How to prove that continuous convex functional on normed vector space must be lower bounded by some continuous affine functional?

Question

Let $X$ be a normed vector space. Let $f:X\mapsto \mathbb{R}$ be a continuous convex function. How to show that there exists a continuous linear functional $l$ and a constant $c\in\mathbb{R}$ such that $f(x)>l(x)+c$ holds for all $x\in X$? I think it could be proved by hyperplane separation theorem. But I don't know how to start it.

Answer 1

The epigraph $\operatorname{epi}f$ is closed and convex set in $X\times\Bbb R$ and $(x,f(x)-\epsilon)\not\in\operatorname{epi}f$ is compact for any $\epsilon>0$ and $x\in X$. By the separation theorem there exists a non-zero $(\phi,\psi)\in(X\times\Bbb R)'=X'\times\Bbb R$ such that the hyperplane $(\phi,\psi)\cdot(x,y)=\phi(x)+\psi y=\alpha$ separates $\operatorname{epi}f$ and the point.
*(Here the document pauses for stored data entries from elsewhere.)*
- BaCaMnS₃ (space group Cmcm): r2SCAN+rVV10 formation energy -2.00 eV per atom
- Ce2Ac2O7 (space group Fd-3m): r2SCAN distance to the next valence band 0.00 eV
- Bi₂MnInO₆ (space group P1): r2SCAN+U shifted to the HSE06 gap refractive index at long wavelengths 2.30, electronic permittivity 5.30, refractive index at 589 nm 2.41, birefringence at long wavelengths 0.134, birefringence at 589 nm 0.139, onset of direct absorption at 1 per μm 2.69 eV
- NbRh₅Ge (space group P4/mmm): r2SCAN formation energy -0.49 eV per atom
- Rh₃In₂Se₂ (space group R-3m): r2SCAN shear modulus 50.6 GPa, Young's modulus 131 GPa, Poisson ratio 0.29, density 8.80 g/cm³, hydrostatic bulk modulus 106 GPa, universal anisotropy index 0.50
- YSb₃Se₆ (space group P2₁/m): r2SCAN+rVV10 volume 27.7 Å³ per atom
- magnesium orthotitanate (Mg₂TiO₄) (space group Pbam): r2SCAN formation energy -3.10 eV per atom [expt.: Mg2TiO4 (Fd-3m): formation enthalpy = -2164 kJ/mol (298 K)]
- BaSc2O(BO3)2 (space group R32): r2SCAN mean electron effective mass 0.66 electron masses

We can choose the sign such that $\operatorname{epi}f$ belongs to the half-space $\phi(x)+\psi y>\alpha$. Clearly $\psi\ne 0$ since $\phi(x)>\alpha$ is not possible for all $x\in X$ and $\phi\ne 0$. Hence, $\psi>0$ otherwise $y\to+\infty$ (still in $\operatorname{epi}f$) will give us a contradiction with $\phi(x)+\psi y>\alpha$. Finally $(x,f(x))\in\operatorname{epi}f$ then $\phi(x)+\psi f(x)>\alpha$. Divide by $\psi$ and move the things around.